:: WORK REQUEST ::
State how many shares of Series C Preferred Stock are authorized, according to the text below on TCF Financial Corporation's preferred stock.

:: SOURCE PASSAGE ::
┏━━

Section 8.    Conversion. The holders of Series B Preferred Stock shall not have any rights to convert such Series B Preferred Stock into shares of any other class of capital stock of the Corporation.
Section 9.    Rank. Notwithstanding anything set forth in the Amended and Restated Certificate of Incorporation or this Certificate of Designations to the contrary, the Board of Directors of the Corporation or any duly authorized committee of the Board of Directors of the Corporation, without the vote of the holders of the Series B Preferred Stock, may authorize and issue additional shares of Junior Stock, Parity Stock or, subject to the voting rights granted in Section 7, any class of securities ranking senior to the Series B Preferred Stock as to dividends and the distribution of assets upon any voluntary or involuntary liquidation, dissolution or winding up of the affairs of the Corporation.
Section 10.    Repurchase. Subject to the limitations imposed herein, the Corporation may purchase and sell Series B Preferred Stock from time to time to such extent, in such manner, and upon such terms as the Board of Directors of the Corporation or any duly authorized committee of the Board of Directors of the Corporation may determine; provided, however, that the Corporation shall not use any of its funds for any such purchase when there are reasonable grounds to believe that the Corporation is, or by such purchase would be, rendered insolvent.
Section 11.    Unissued or Reacquired Shares. Shares of Series B Preferred Stock not issued or which have been issued, redeemed or otherwise purchased or acquired by the Corporation shall be restored to the status of authorized but unissued shares of preferred stock without designation as to series.





Section 12.    No Sinking Fund. Shares of Series B Preferred Stock are not subject to the operation of a sinking fund.

IN WITNESS WHEREOF, this Amended and Restated Certificate of Incorporation has
been signed by a duly authorized officer of the Corporation this 28th day of April, 2017.


TCF FINANCIAL CORPORATION


By: __/s/ Joseph T. Green_______________
Name: Joseph T. Green
Title: Secretary

























CERTIFICATE OF DESIGNATIONS
OF
5.70% SERIES C NON-CUMULATIVE PERPETUAL PREFERRED STOCK
OF
TCF FINANCIAL CORPORATION

TCF Financial Corporation, a corporation organized and existing under the laws of the state of Delaware (the “Corporation”), in accordance with the provisions of Section 151 of the General Corporation Law of the State of Delaware, does hereby certify that:
1.
On August 31, 2017, the Board of Directors of the Corporation (the “Board”), adopted resolutions establishing the terms of the Corporation’s 5.70% Series C Non‑Cumulative Perpetual Preferred Stock, par value $0.01 per share (the “Series C Preferred Stock”), $25,000 liquidation preference per share, and authorized a committee of the Board (the “Committee”) to act on behalf of the Board in establishing the dividend rate, number of authorized shares and certain other terms of the Series C Preferred Stock.
2.
On September 7, 2017, the Committee duly adopted the following resolutions at a special meeting of the Board:
NOW, THEREFORE, BE IT RESOLVED, that the authorized number of shares of Series C Preferred Stock shall be 8,050.
RESOLVED FURTHER, that the powers, designations, and certain other preferences and relative, participating, optional or other rights and the qualifications, limitations or restrictions thereof, of the Series C Preferred Stock, including those established by the Board, and the additional terms established hereby, are as set forth in the form of certificate of designations for the Series C Preferred Stock attached as Exhibit A hereto.”

┗━━

:: DATA SUPPLIED ::
┏━━

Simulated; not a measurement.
{"formula": "CaZrGeO5", "space_group": "P-1", "property": "point defect", "of": {"defect": "Al on Ge's site"}, "method": {"name": "HSE06 supercell at one k-point, with the atoms held where r²SCAN left them after a search in PBEsol, and corrected for its size", "program": "VASP 6.6.1, with our DFT code for the band gap and the permittivities, and pydefect 0.10.1 for the correction", "known_error": "Only two deep acceptors' levels were checked, which were 0.06 and 0.13 eV deeper than measured; it binds localised holes less deeply than our study in r²SCAN, by up to 2 eV in the widest gaps."}, "notes": ["Charges from +3 to −1 were calculated, in a supercell of 80 atoms whose images lie 10.5 Å apart. There, at one mean-value k-point, away from Γ, VASP relaxed 16 defect structures with PBEsol, and then, with r²SCAN, the best at each charge that the defect held. A relaxation stops, often at its first step in the second functional, once it is predicted to gain under 4 meV more in the first or 8 meV in the second, and that gain is counted. One that runs out of steps may have up to 50 meV left. The size correction (after Kumagai and Oba) uses a static permittivity of 13 to 20 by axis.", "Only the nearest neighbours are listed, so longer bonds may be left out.", "The remaining notes are on the crystal's structure and ground state.", "The gap in r²SCAN is typically 20 to 30% too narrow, by our tests."], "caution": "Some of these results are doubtful; see the notes after them.", "values": {"host_band_gap_eV": 5.67, "stable_charges": null, "transition_levels": [{"charges": "+2/0", "above_valence_band_eV": null, "below_conduction_band_eV": null}, {"charges": "0/-1", "above_valence_band_eV": 0.93, "below_conduction_band_eV": 4.74}]}, "structure": {"cell": {"a": 5.579, "b": 5.79, "c": 7.469, "alpha": 104.42, "beta": 101.78, "gamma": 107.29}, "sites": [["Ca", "2i", 0.3462, 0.6811, 0.2052], ["Zr", "1a", 0, 0, 0], ["Zr", "1b", 0, 0, 0.5], ["Ge", "2i", 0.3148, 0.6747, 0.7508], ["O", "2i", 0.0734, 0.6627, 0.8728], ["O", "2i", 0.1028, 0.9303, 0.2509], ["O", "2i", 0.2829, 0.3748, 0.6045], ["O", "2i", 0.3112, 0.891, 0.6251], ["O", "2i", 0.3975, 0.2459, 0.0567]], "relaxed_in": "r²SCAN", "starting_structure": "a calculated one from the Materials Project"}, "ground_state": {"method": "r²SCAN", "program": "our DFT code", "energy_above_hull_meV_per_atom": 10, "magnetic_order": "none"}, "notes_on_the_results": {"notes": ["VASP then ran HSE06 on four of the defect's structures and on the perfect cell, with the atoms held. Those are the states that were stable in r²SCAN or might become so, and the hybrid hasn't tested any other charge. The valence-band top is the perfect cell's highest level, moved by r²SCAN's step from its k-point to the true top, and the gap of 5.7 eV is HSE06's by our DFT code.", "The study in r²SCAN has these doubts. The closed shell at a charge of +1 came out unstable beside a stable open one, from whose structure it wasn't started. So a lower form or spin of it may have been missed, and its energy and levels aren't settled. By this method a hole also traps itself in the perfect crystal, by 1.11 eV, so no more than the rest of its depth binds it to the defect. The hybrid ran only on its structures, so a level beside a charge of +1 isn't settled here either.", "As the Fermi level rises through the gap, the defect's charge seems to go from +2 to 0, then −1. (+2/0) isn't settled, and came out 0.89 eV above the valence-band top and 4.78 eV below the conduction-band bottom. It takes more than one electron at once (negative U), and there the charge +1 lies 0.73 eV higher. (0/−1) lies 0.93 eV above the valence-band top and 4.74 eV below the conduction-band bottom.", "Counting from the valence-band top, the study from r²SCAN's energies, in the same gap, has (+2/0) unsettled at 0.53 eV; (0/−1) at 1.33 eV. That study's energy at a charge of 0 isn't plain r²SCAN's, whose self-interaction tends to spread a carrier. The trapped hole's energy is taken from its orbital, as calculated in the same structure without that carrier. Not all of that study's levels are settled.", "At a charge of −1, it has 4 O at 1.74 to 1.78 Å, where Ge had 4 O at 1.74 to 1.77 Å. At a charge of 0, with one unpaired electron and 90% of the atoms' spin on two O, it has 4 O at 1.74 to 1.79 Å, where Ge had 4 O at 1.74 to 1.77 Å. At a charge of +2, with one unpaired electron and 68% of the atoms' spin on one O, it has 4 O at 1.70 to 1.85 Å, where Ge had 4 O at 1.74 to 1.77 Å (of which 1 O is now 2.28 Å away), and lies 0.9 Å off the site, and one O atom has moved 1.9 Å off its site, and two O have formed a bond of 1.36 Å.", "At a charge of +2, HSE06 leaves a force of 0.8 eV/Å, net of any in the perfect cell, on an atom, so that state might gain up to some tenths of an eV by relaxing. With self-interaction taken out, the study in r²SCAN traps a hole 1.33 eV from the valence-band top, at a charge of 0. Methods can differ by half an eV or more on such a carrier, even on one structure.", "HSE06 often makes so wide a gap too narrow, by a few tenths of an eV or, in the widest, by over 2 eV, so levels may lie further from one edge or both than is given, and one just inside the true gap may be missed."]}, "run_times": {"this_property": ["Our DFT code, r²SCAN single point (16 atoms, 48 k-points): 13 s on 4 vCPUs (AMD EPYC).", "Our DFT code, HSE06 single point with band energies (16 atoms, 36 k-points, bands at 2 k-points): 76 s on 16 vCPUs (AMD EPYC).", "Our DFT code, r²SCAN single point with band energies (16 atoms, 120 k-points, bands at 4 k-points): 9 s on 16 vCPUs (AMD EPYC).", "Our DFT code, r²SCAN DFPT Γ-point phonons, permittivity and Born charges with their ground state (16 atoms, 48 k-points, further k-points of its own for the field's response): 41 s on 16 vCPUs (AMD EPYC).", "pydefect, finite-size charge corrections, 25 runs: 2 to 3 s each on 4 vCPUs (AMD EPYC), summing to 65 s.", "Its runs, timed or not, include those on the perfect crystal, and the semilocal search for the defect's structures."]}}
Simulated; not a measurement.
{"formula": "NiCoMnF6", "space_group": "P4_2nm", "property": "piezoelectric response", "method": {"name": "r²SCAN+U (U = 2.4 eV on Ni, 2.3 eV on Co and 1.7 eV on Mn), from the Berry phases and stresses of strained cells, the Born charges and the vibrations at Γ, at 0 K, with those charges from Berry phases, and with the electronic permittivity in HSE06, in its magnetic order", "program": "dft", "known_error": "In our tests of r²SCAN on three crystals like wurtzite, d₃₃ was 2 to 20% from the measured one, and a soft crystal's coefficients, or those whose electrons' and atoms' parts largely cancel, can be much further off; none of those tests was on a magnet."}, "notes": ["Perturbation theory here doesn't take r²SCAN with spin, so the electronic permittivity, on which k² and g rest in part, is HSE06's. In our tests HSE06's electronic permittivity was 5% below the measured one in MnO, and 7 to 25% below PBEsol+U's in four oxides.", "The coefficients are the independent ones of one domain, in Voigt's notation, with x along a and y in the plane of a and b. e is for a held strain, and d for a free crystal. Both change sign in the inverted crystal.", "The remaining notes are on the crystal's structure and ground state.", "In our tests on five chlorides and bromides, the gap in r²SCAN with a U was up to 1.5 eV too narrow. We have tested no fluoride, whose gap may be several eV too narrow.", "r²SCAN+U can choose the wrong magnetic order, or give one to a crystal that really has none."], "caution": "Some of these results are doubtful; see the notes after them.", "values": {"largest_longitudinal_e_C_per_m2": 0.01, "largest_longitudinal_d_pC_per_N": 0.2, "largest_shear_d_pC_per_N": 0.4, "size_of_hydrostatic_d_pC_per_N": 0.1, "largest_longitudinal_g_mV_m_per_N": 3.5, "largest_thickness_coupling_k2_percent": 0.0, "largest_shear_thickness_coupling_k2_percent": 0.0, "largest_clamped_film_e31f_C_per_m2": 0.02, "largest_harvesting_figure_GPa": 0.01, "e_C_per_m2": {"e15": -0.02, "e31": -0.01, "e33": 0.0}, "d_pC_per_N": {"d15": -0.4, "d31": -0.1, "d33": 0.1}, "elastic_constants_GPa": {"C11": 127, "C12": 106, "C13": 89.3, "C33": 194, "C44": 35.5, "C66": 88.3}}, "structure": {"cell": {"a": 4.753, "c": 9.537}, "sites": [["Ni", "2a", 0, 0, 0], ["Co", "2a", 0, 0, 0.334], ["Mn", "2a", 0, 0, 0.6665], ["F", "4c", 0.1892, 0.1892, 0.1642], ["F", "4c", 0.1987, 0.1987, 0.8402], ["F", "4c", 0.202, 0.202, 0.4963]], "relaxed_in": "r²SCAN+U (U = 2.4 eV on Ni, 2.3 eV on Co and 1.7 eV on Mn)", "starting_structure": "a calculated one from the Alexandria database"}, "ground_state": {"method": "r²SCAN+U", "program": "dft", "energy_above_hull_meV_per_atom": 3, "magnetic_order": "antiferromagnetic"}, "notes_on_the_results": {"notes": ["The longitudinal e is largest in size along any direction 55° from c, at −0.01 C/m². Of that, 0.00 comes from the electrons with the atoms held, and −0.01 from the atoms' shifts.", "A plate's most nearly longitudinal thickness vibration has a coupling k² of under 0.1%, however the plate is cut. A shear thickness vibration's k² is under 0.1% in any cut.", "In a film that its substrate holds in the plane, the transverse coefficient e₃₁,f, which is the charge on its faces for a stretch in the plane, is up to 0.02 C/m² in size, with the film's normal along (x, y, z) = (0.87, 0.00, 0.49). The harvesting figure e₃₁,f²/ε is under 0.1 GPa.", "In size, the largest longitudinal d is 0.2 pC/N, along any direction 57° from c. The largest voltage coefficient g of a plate with electrodes on its faces, which is d over the free crystal's permittivity, both along its normal, is 3.5 mV m/N, along any direction 56° from c. The largest shear coefficient of any cut is 0.4 pC/N in size, with the field along any direction normal to c, and the shear in a plane that contains the field. The hydrostatic coefficient, which is the polarisation that an equal pressure on all sides gives, is 0.1 pC/N in size. For a field along the polar axis, in whichever sense gives the larger result, the least of the three principal strain coefficients is −0.1 pC/N. That is no further from zero than its error of 0.8 pC/N, so its sign isn't settled.", "No total e here reaches 0.1 C/m², and two programs' values can differ by 0.02 C/m², so e and the figures that follow from it are rough.", "For comparison, the crystal was relaxed again and calculated wholly in PBEsol, with a U of 3.32 eV on Co, 3.9 eV on Mn and 6.2 eV on Ni. Its volume there is 0.2% larger. Its gap on the k-mesh is then 3.19 eV. That gives a largest longitudinal e of 0.02 C/m² and d of 0.2 pC/N. That relaxation, and any run in PBEsol with phonons or Berry phases, count in this record's times, but not in its values."]}, "run_times": {"this_property": ["r²SCAN+U finite-difference Γ-point phonons with their ground state (18 atoms, 75 k-points, spin-polarised): 13 min on 16 vCPUs (Intel Xeon).", "r²SCAN+U single point with Berry-phase polarisation, 10 runs (18 atoms, spin-polarised): from 42 s (75 k-points) to 79 s (108 k-points) on 4 vCPUs (Intel Xeon), summing to 9.1 min.", "r²SCAN+U single point with Berry-phase polarisation, 17 runs (18 atoms, spin-polarised): from 15 s (75 k-points) to 86 s (108 k-points) on 16 vCPUs, summing to 11 min.", "HSE06 single point (18 atoms, 18 k-points, spin-polarised): 2.4 min on 16 vCPUs (Intel Xeon).", "HSE06 DFPT permittivity and Born charges with their ground state (18 atoms, 18 k-points, further k-points of its own for the field's response, spin-polarised): 12 min on 16 vCPUs (Intel Xeon).", "PBEsol+U single point, 5 runs (18 atoms, spin-polarised): from 17 s (32 k-points, light settings) to 59 s (192 k-points) on 4 vCPUs (AMD EPYC), summing to 2.3 min.", "PBEsol+U search for the lowest filling of the orbitals, 2 runs (18 atoms, 18 k-points, spin-polarised, light settings): 16 to 53 s each on 4 vCPUs (AMD EPYC).", "PBEsol+U relaxation (18 atoms, 75 k-points, spin-polarised, 4 steps): 15 s on 16 vCPUs (AMD EPYC).", "PBEsol+U single point with band energies, 2 runs (18 atoms, 192 k-points, spin-polarised): 22 s (bands at 66 k-points) and 22 s (bands at 70 k-points) on 16 vCPUs (AMD EPYC).", "PBEsol+U DFPT Γ-point phonons, permittivity and Born charges with their ground state (18 atoms, 75 k-points, spin-polarised): 62 min on 16 vCPUs (Intel Xeon).", "PBEsol+U single point with Berry-phase polarisation, 3 runs (18 atoms, 108 k-points, spin-polarised): 38 to 76 s each on 4 vCPUs (Intel Xeon), summing to 2.5 min.", "PBEsol+U single point with Berry-phase polarisation, 2 runs (18 atoms, 108 k-points, spin-polarised): 28 to 48 s each on 16 vCPUs (Intel Xeon).", "Together these used 28 vCPU-hours."]}}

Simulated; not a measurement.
{"formula": "Sr2AuF6", "space_group": "Cmce", "property": "relaxed structure and formation energy", "method": {"name": "r²SCAN", "program": "dft", "known_error": "On oxides and halides in our tests, it missed measured formation enthalpies by 0.07 eV per atom and volumes by 1% on average. Its competing phases and elements may have used one too. Put on one zero, their energies agreed within 0.13 meV per atom in nine of ten, but about one magnetic run in fifty ended in another state."}, "notes": ["A learned potential took the relaxation's first steps, and DFT finished it. No distortion of lower symmetry was looked for, except any that an order of spins or orbitals brings, so the crystal may be unstable against one.", "The values with spin–orbit coupling rest on a further run, with no atom moved and the spins started along c. All the others leave it out.", "The hull is built from a list of measured and predicted phases of these elements, in the same method. Most of those were relaxed by a learned potential and then loosely by DFT, which in a few left the potential's cell as it was.", "In our tests the cohesive energies of 22 transition metals missed by 0.4 eV per atom on average, and a compound carries its elements' errors in proportion.", "A label such as F1 counts that element's sites, in the structure's order.", "The formation energy is relative to fcc Sr (ferromagnetic in r²SCAN, unlike the real metal; the moments lower that metal by about 8 meV per Sr atom), fcc Au and F₂ molecules.", "Our list of phases has no other structure of this formula, so none was compared.", "With spin–orbit coupling a gap in r²SCAN is usually too narrow, so it needn't be nearer the real one than the gap without.", "r²SCAN can choose the wrong magnetic order, or give one to a crystal that really has none."], "caution": "Some of these results are doubtful; see the notes after them.", "values": {"formation_energy_eV_per_atom": -3.165, "energy_above_hull_meV_per_atom": 40, "cohesive_energy_eV_per_atom": 4.53, "band_gap_eV": 1.51, "gap_is_direct": false, "least_direct_gap_eV": 1.56, "density_g_per_cm3": 5.6, "volume_Å3_per_atom": 16.0, "magnetic_order": "antiferromagnetic", "kind_of_order_is_decided_in_this_method": false, "net_moment_μB_per_formula_unit": 0.0, "formation_energy_with_spin_orbit_eV_per_atom": -3.166, "band_gap_with_spin_orbit_eV": 1.37, "dimensions_of_bonding": 3, "is_polar": false, "nearest_neighbours_Å": {"Au–F": 2.11, "Sr–F": 2.48}, "neighbours": {"Sr": "8 F (2 at 2.48, 4 at 2.51 and 2 at 2.53 Å)", "Au": "4 F at 2.11 Å [AuF₄ square]", "F1": "4 Sr (2 at 2.48 and 2 at 2.53 Å)", "F2": "1 Au at 2.11 Å and 2 Sr at 2.51 Å"}, "lowest_mixture_of_other_formulas": [{"formula": "SrF2", "space_group": "Fm-3m", "share_of_atoms": 0.556, "formation_energy_eV_per_atom": -4.24, "structure_is_from": "the Materials Project"}, {"formula": "SrAu2F8", "space_group": "I-4", "share_of_atoms": 0.407, "formation_energy_eV_per_atom": -2.085, "structure_is_by_analogy": true}, {"formula": "Au", "share_of_atoms": 0.037}], "energy_above_that_mixture_meV_per_atom": 40}, "structure": {"cell": {"a": 17.126, "b": 5.802, "c": 5.798}, "sites": [["Sr", "8d", 0.3337, 0, 0], ["Au", "4a", 0, 0, 0], ["F", "8e", 0.25, 0.2428, 0.25], ["F", "16g", 0.0887, 0.1785, 0.821]], "relaxed_in": "r²SCAN", "before_relaxation": {"source": "a guess, made by putting other elements into another crystal's structure, and relaxing or resizing it with learned potentials", "space_group": "Cmce", "cell": {"a": 16.985, "b": 5.823, "c": 5.817}, "sites": [["Sr", "8d", 0.3336, 0, 0], ["Au", "4a", 0, 0, 0], ["F", "8e", 0.25, 0.2444, 0.25], ["F", "16g", 0.0884, 0.1817, 0.818]]}}, "notes_on_the_results": {"notes": ["The lowest orders that were compared lie within 1 meV per magnetic atom of each other, so in this method the crystal would order only below about 10 K, if at all, unless other pairs of spins couple more strongly.", "Through its 8 F, Sr shares edges with 8 Sr, and corners with 4 Au. Through its 4 F, Au shares corners with 8 Sr.", "The relaxed crystal is itself among the listed phases, one built by analogy with a form of Sr₂CuF₆.", "The magnetic order is undecided, since the lowest states are too close to rank with confidence.", "The band gap is indirect, from the zone-boundary point k = (1, 0, 0) to the zone-boundary point k = (0.5, 0.5, 0.5). The least direct gap lies at a point near k = (0.9, 0.25, 0.26). Here k is in the reciprocal axes of the conventional cell.", "Without a U, the gap in r²SCAN of a compound with moments on an open d shell can be several times too narrow."]}, "run_times": {"relaxation_and_ground_state": ["The learned potential PET-MAD, first guess at the structure, which DFT may not use (18 atoms): 19 s on 4 vCPUs (AMD EPYC).", "r²SCAN single point, 11 runs: from 7 s (18 atoms, 24 k-points, light settings) to 37 s (36 atoms, 12 k-points, spin-polarised, light settings) on 4 vCPUs (AMD EPYC), summing to 3.0 min.", "r²SCAN single point, 4 runs (spin-polarised): from 11 s (36 atoms, 18 k-points, light settings) to 19 s (18 atoms, 160 k-points) on 16 vCPUs (AMD EPYC), summing to 63 s.", "r²SCAN relaxation (18 atoms, 36 k-points, spin-polarised, 5 steps): 13 s on 16 vCPUs (AMD EPYC).", "r²SCAN single point with band energies, 3 runs (18 atoms, spin-polarised): from 15 s (24 k-points, bands at 13 k-points) to 32 s (160 k-points, bands at 93 k-points) on 16 vCPUs (AMD EPYC), summing to 71 s.", "r²SCAN+SOC single point with band energies, 2 runs (18 atoms, 24 k-points): 64 s (bands at 13 k-points) and 4.7 min (with a search for the band edges over many further k-points) on 16 vCPUs (AMD EPYC).", "Together these used 2.4 vCPU-hours."]}}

┗━━

:: RESULT ::
8,050 shares.